Split db-init into pre-schema and post-schema phases

CI dry-run revealed an architectural ordering bug: db-init/004 and
db-init/005 ALTER TABLE the Directus-managed tables (organization_users,
events, etc.), but db-init runs BEFORE schema-apply creates those
tables. On a fresh CI Postgres this fails with "relation does not
exist." Local dev never tripped this because we'd created the tables
via MCP first.

Fix: introduce a post-schema migration phase. Two db-init runs in the
entrypoint, with schema-apply in between:

  1. apply-db-init.sh   db-init/        → positions hypertable + faulty
                                          column (tables Directus does
                                          NOT manage)
  2. schema-apply.sh                    → creates Directus-managed tables
                                          from snapshots/schema.yaml
  3. apply-db-init.sh   db-init-post/   → composite UNIQUE constraints on
                                          the Directus-managed tables
  4. directus bootstrap
  5. directus start

Files moved:
  db-init/004_junction_unique_constraints.sql →
    db-init-post/001_junction_unique_constraints.sql
  db-init/005_event_participation_unique_constraints.sql →
    db-init-post/002_event_participation_unique_constraints.sql

Each ALTER TABLE in the post-schema migrations is now wrapped in a
pg_constraint existence guard for idempotency.
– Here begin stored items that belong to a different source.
S 6.258 0.007 -6.478
S 9.388 0.007 -6.478
S 12.516 0.006 -6.484
S 15.646 0.006 -6.484
S 18.773 0.007 -6.478
S 7.823 2.714 -6.482
S 10.952 2.716 -6.482
S 14.081 2.717 -6.482
B 10.952 -4.513 -5.654
B 6.26 -1.802 -5.657
B 9.389 -1.804 -5.659
B 12.517 -1.804 -5.661
B 15.645 -1.804 -5.661
B 4.695 0.905 -5.651
B 7.823 0.906 -5.655
B 10.954 0.908 -5.658
B 14.081 0.907 -5.663
B 17.208 0.908 -5.657
B 9.387 3.616 -5.659
B 12.516 3.617 -5.658
B 10.952 -4.513 -3.958
B 6.258 -1.8 -3.963
B 9.387 -1.802 -3.965
B 12.516 -1.804 -3.966
B 15.645 -1.804 -3.967
B 4.694 0.906 -3.954
B 7.823 0.906 -3.959
B 10.954 0.909 -3.962
B 14.08 0.907 -3.969
B 17.207 0.909 -3.961
B 9.388 3.617 -3.965
B 12.517 3.619 -3.963
S 14.081 -0.9 -3.151
S 9.386 -3.611 -3.144
S 12.515 -3.609 -3.141
S 4.695 -0.906 -3.138
S 7.826 -0.904 -3.143
S 10.954 -0.901 -3.149
S 17.207 -0.901 -3.149
S 6.26 1.81 -3.141
S 9.389 1.808 -3.144
S 12.522 1.81 -3.146
S 15.639 1.81 -3.146
S 10.95 4.515 -3.144

S in place of one W atom (B24S73W23, charge -2), loosely relaxed in r2SCAN+rVV10:
120
Lattice="9.3862 5.4191 0 9.3862 -5.4191 0 4.6931 -0.9032 -19.2808" pbc="T T T"
S 14.061 -6.301 -19.214
S 12.49 -3.614 -19.174
S 15.624 -3.596 -19.188
S 7.77 -0.906 -19.203
S 11.002 -0.903 -19.207
S 14.092 -0.883 -19.212
S 17.209 -0.91 -19.181
S 20.329 -0.909 -19.181
S 9.383 1.797 -19.193
S 12.529 1.825 -19.189
S 15.662 1.805 -19.175
S 18.769 1.754 -19.222
W 10.931 -4.519 -17.607
W 14.064 -4.511 -17.608
W 6.188 -1.803 -17.608
W 12.578 -1.806 -17.606
W 15.636 -1.789 -17.609
W 18.769 -1.819 -17.61
S 9.393 -1.094 -17.609
W 7.769 0.915 -17.609
W 10.998 0.916 -17.609
W 14.088 0.909 -17.608
W 17.219 0.899 -17.608
W 12.517 3.631 -17.609
S 9.382 -3.662 -15.993
S 12.49 -3.614 -16.043
S 15.623 -3.596 -16.03
S 4.671 -0.882 -16.005
S 7.765 -0.901 -16.016
S 11.005 -0.899 -16.011
S 14.094 -0.883 -16.006
S 17.208 -0.911 -16.039
S 20.329 -0.911 -16.038
S 9.383 1.798 -16.028
S 12.529 1.826 -16.028
S 15.661 1.806 -16.044
S 17.21 0.899 -12.95
S 10.949 -4.519 -12.95
S 14.08 -4.518 -12.944
S 6.259 -1.809 -12.944
S 9.386 -1.811 -12.949
S 12.514 -1.809 -12.944
S 15.644 -1.809 -12.945
S 18.773 -1.811 -12.945
S 7.824 0.9 -12.943
S 10.949 0.9 -12.944
S 14.079 0.901 -12.945
S 12.515 3.61 -12.944
W 12.515 -5.423 -11.366
W 7.825 -2.717 -11.368
W 10.949 -2.716 -11.368
W 14.079 -2.713 -11.365
W 17.208 -2.714 -11.364
W 6.26 -0.006 -11.365
W 9.387 -0.009 -11.365
W 12.514 -0.007 -11.366
W 15.645 -0.006 -11.366
W 18.773 -0.003 -11.37
W 10.953 2.704 -11.364
W 14.08 2.704 -11.365
S 10.95 -4.519 -9.786
S 14.08 -4.519 -9.785
S 6.259 -1.811 -9.786
S 9.386 -1.812 -9.786
S 12.513 -1.811 -9.786
S 15.643 -1.809 -9.783
S 18.773 -1.808 -9.785
S 7.824 0.899 -9.784
S 10.95 0.899 -9.784
S 14.079 0.9 -9.785
S 17.21 0.9 -9.786
S 12.516 3.611 -9.783
S 7.822 -2.708 -6.479
S 10.952 -2.709 -6.48
S 14.081 -2.709 -6.481
S 3.13 -0.001 -6.478
S 6.258 0 -6.478
S 9.387 0.001 -6.481
S 12.518 0.001 -6.478
S 15.644 0.002 -6.478
S 18.774 0.001 -6.481
S 7.823 2.711 -6.48
S 10.953 2.711 -6.479
S 14.081 2.709 -6.476
B 10.952 -4.518 -5.658
B 6.258 -1.809 -5.653
B 9.387 -1.808 -5.659
B 12.517 -1.808 -5.659
B 15.644 -1.808 -5.659
B 4.695 0.901 -5.657
B 7.824 0.901 -5.658
B 10.952 0.902 -5.658
B 14.081 0.902 -5.651
B 17.21 0.902 -5.658
B 9.388 3.612 -5.659
B 12.518 3.61 -5.653
B 10.951 -4.517 -3.963
B 6.257 -1.81 -3.958
B 9.388 -1.807 -3.964
B 12.517 -1.808 -3.964
B 15.644 -1.808 -3.964
B 4.694 0.899 -3.963
B 7.824 0.902 -3.963
B 10.954 0.904 -3.964
B 14.08 0.904 -3.954
B 17.207 0.904 -3.964
B 9.387 3.612 -3.964
B 12.518 3.609 -3.958
S 9.388 -3.615 -3.147
S 12.516 -3.617 -3.146
S 4.695 -0.907 -3.139
S 7.824 -0.907 -3.145
S 10.953 -0.907 -3.148
S 14.081 -0.909 -3.142
S 17.209 -0.907 -3.148
S 6.259 1.802 -3.146
S 9.388 1.804 -3.147
S 12.514 1.802 -3.136
S 15.648 1.802 -3.136
S 10.952 4.512 -3.144

Relaxed surfaces of In2S3 (R-3c)

Miller indices refer to the conventional cell with roughly a = 6.6 Å, c = 17.6 Å. A slab's termination, or an adsorbate's site, needn't be the most stable one. Unless it was free, the lattice is the bulk crystal's, which may come from another functional.

A (10-11) slab (12 In and 18 S atoms), relaxed in r2SCAN+rVV10:
30
Lattice="6.5808 0 0 -3.2904 6.1805 0 0 0 30.0724" pbc="T T F"
S 4.657 2.468 7.058
S 1.844 0.099 7.944
In 0.109 1.895 8.235
In 3.818 4.162 8.595
S 1.341 3.967 8.975
In 0.036 6.076 10.105
S 5.75 0.713 10.25
S -1.766 4.264 10.933
In 0.001 2.513 11.784
S 2.384 1.562 11.924
S 1.076 4.769 12.508
In 3.332 3.808 13.081
S 5.234 2.07 13.829
In 3.281 0.252 14.114
S -2.274 5.459 14.756
S 2.274 2.473 15.317
In 0.009 1.499 15.958
S 1.347 5.862 16.243
In 3.249 4.124 16.991
S -1.076 3.163 17.564
S 0.907 0.19 18.149
In -0.001 5.419 18.288
S 1.766 3.668 19.14
S 4.121 1.039 19.822
In -0.036 1.856 19.967
S -1.341 3.966 21.097
In 2.763 3.77 21.478
In -0.109 6.037 21.837
S 1.446 1.653 22.128
S 1.924 5.465 23.014

A (11-23) slab (16 In and 24 S atoms), relaxed in r2SCAN+rVV10:
40
Lattice="7.0018 0 0 3.0926 10.9707 0 0 0 25.4596" pbc="T T F"
S 5.907 7.96 7.884
S 4.127 0.813 8.146
S 4.956 4.029 8.078
S 0.754 1.507 8.221
In 8.254 7.681 8.457
In 2.74 2.904 8.634
S 2.71 9.533 8.629
S 8.355 5.28 8.757
In 5.322 10.312 8.769
In 5.724 5.84 9.561
In 5.838 2.145 9.706
S 3.258 3.131 11.089
S 4.028 6.891 11.078
In 9.592 9.233 11.171
S 7.615 7.588 11.252
S 5.016 10.279 11.259
S 6.659 4.119 11.401
In 1.991 5.314 11.46
S 5.454 0.518 11.693
In 3.003 1.201 12.666
In 5.632 8.207 12.793
S 3.181 8.891 13.766
In 6.645 4.094 13.999
S 1.976 5.289 14.058
S 1.02 1.82 14.207
S 6.711 10.1 14.201
In 6.045 0.176 14.288
S 4.608 2.517 14.382
S 5.377 6.277 14.371
In 2.797 7.263 15.754
In 2.911 3.568 15.898
S 7.282 4.128 16.703
In 6.406 10.067 16.691
In 5.895 6.504 16.826
S 9.017 10.846 16.83
In 7.383 1.727 17.002
S 7.881 7.902 17.239
S 4.508 8.596 17.314
S 3.679 5.38 17.382
S 2.728 1.449 17.576

Si 5.133 6.892 8.676
O 6.283 1.079 8.858
O 9.939 0.973 9.03
Si 2.794 3.078 9.081
O 8.663 4.085 9.222
O 4.367 2.756 9.281
O 1.853 1.86 9.537
O 2.406 4.412 9.911
Si 0.502 1.317 10.202
Si 8.47 8.63 10.167
O 3.574 9.723 10.153
O 5.025 6.736 10.272
Si 6.818 0.819 10.365
O 7.901 10.129 10.354
Si 7.871 3.813 10.619
O 6.606 4.802 10.674
O 7.45 7.5 10.73
O 7.417 2.258 10.846
O 0.813 10.469 10.981
Si 6.34 6.339 11.151
O 5.663 0.279 11.338
O 10.416 2.358 11.281
O 9.632 8.454 11.289
Si 2.5 4.439 11.53
Si 4.251 10.008 11.617
O 8.818 4.283 11.843
O 3.035 2.947 11.887
Si 0.313 9.366 12.044
O 0.95 4.614 12.136
Si 10.198 3.577 12.323
O 3.256 5.593 12.268
O 1.515 8.41 12.363
O 4.443 8.632 12.458
O 3.526 0.553 12.633
O 6.476 6.36 12.741
Si 3.334 2.055 13.196
O 10.046 9.973 13.338
Sm 8.271 7.772 13.448
Sm 1.677 6.617 13.523
O 10.068 3.126 13.848
O 9.946 6.409 13.95
Si 4.511 8.242 14.057
O 2.058 2.053 14.205
O 4.342 2.873 14.198
Sm 5.971 4.746 14.489
O 4.39 6.664 14.525
O 5.922 8.849 14.566
O 3.127 8.7 14.831
Sm 0.117 1.095 14.851
O 7.58 6.388 15.226
O 7.619 3.664 15.434
O 1.994 5.276 15.533
Sm 9.516 4.72 15.554
O 8.29 8.858 15.635
Hf 2.786 3.38 15.736
O 1.51 0.237 16.325
O 4.469 4.651 16.259
Si 8.221 7.385 16.33
O 4.735 0.124 16.366
Hf 3.47 6.4 16.437
O 0.881 2.829 16.521
Hf 6.237 9.306 16.567
Hf 3.001 9.555 16.736
O 9.442 6.634 17.021
O 4.715 8.019 17.048
O 2.077 7.743 17.311
O 3.415 2.466 17.398
Bi 5.636 2.051 17.515
O 7.215 7.696 17.569
Hf 1.514 1.581 18.118
O 6.664 0.024 18.241
O 2.986 0.076 18.541
O 3.368 5.858 18.539
O 0.034 0.452 18.679
O 7.281 5.3 18.788
O 0.025 5.462 18.924
Sm 5.54 6.83 19.047
Hf 8.775 6.707 19.116
Hf 1.545 6.907 19.156
O 5.751 2.938 19.43
O 10.282 8.064 19.401
O 1.372 2.981 19.577
O 7.519 7.977 20.042
O 5.035 8.707 19.954
O 8.809 3.054 20.141
Bi 3.501 4.152 20.211
O 2.142 8.384 20.277
Hf 6.847 9.841 20.264
Hf 0.055 9.861 20.299
Hf 7.141 4.085 20.358
Hf 10.441 4.122 20.404
Hf 3.492 9.893 20.404
O 8.717 0.063 20.816
O 5.3 5.386 20.814
O 1.8 5.518 20.806
O 1.718 0.426 20.909
O 5.225 0.492 20.903
O 8.798 5.58 20.877
O 0 4.378 22.505
O 3.501 4.378 22.502
O 7.001 4.376 22.504
O -0.001 9.628 22.502
O 3.501 9.626 22.503
O 7 9.627 22.503
O 0 1.655 22.699
O 3.501 1.653 22.698
O 7.001 1.654 22.7
O 0.002 6.906 22.696
O 3.501 6.904 22.7
O 7.002 6.903 22.7
Hf 1.75 0.542 22.985
Hf 5.251 0.541 22.987
Hf 8.749 0.542 22.987
Hf 1.75 5.792 22.988
Hf 5.251 5.792 22.988
Hf 8.751 5.791 22.987
Hf 0.001 3.127 24.088
Hf 3.501 3.127 24.086
Hf 7.001 3.129 24.088
Hf 0.001 8.376 24.085
Hf 3.501 8.377 24.087
Hf 7.002 8.376 24.087
O 1.75 1.981 24.51
O 5.251 1.981 24.511
O 8.751 1.983 24.512
O 1.754 4.422 24.46
O 5.247 4.422 24.46
O 8.748 4.423 24.462
O 1.75 7.231 24.512
O 5.252 7.231 24.512
O 8.753 7.231 24.512
O 1.749 9.672 24.458
O 5.25 9.671 24.46
O 8.749 9.672 24.46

This handles the dev DB
where the constraints already exist (from the original 004/005 runs +
the manual psql recovery during task 1.5's destructive-apply
incident). Old 004/005 rows in migrations_applied become orphans —
harmless.

Updates:
- Dockerfile: COPY db-init-post into the image
- entrypoint.sh: 4-step → 5-step flow with the post-schema run between
  schema-apply and bootstrap
- .gitea/workflows/build.yml: dry-run chains all three pre-boot scripts
  (pre-schema → schema-apply → post-schema); path filter includes
  db-init-post/**
- Task specs 1.4 and 1.5 Done sections: updated to reference the new
  db-init-post/ path (db-init/004 → db-init-post/001, etc.)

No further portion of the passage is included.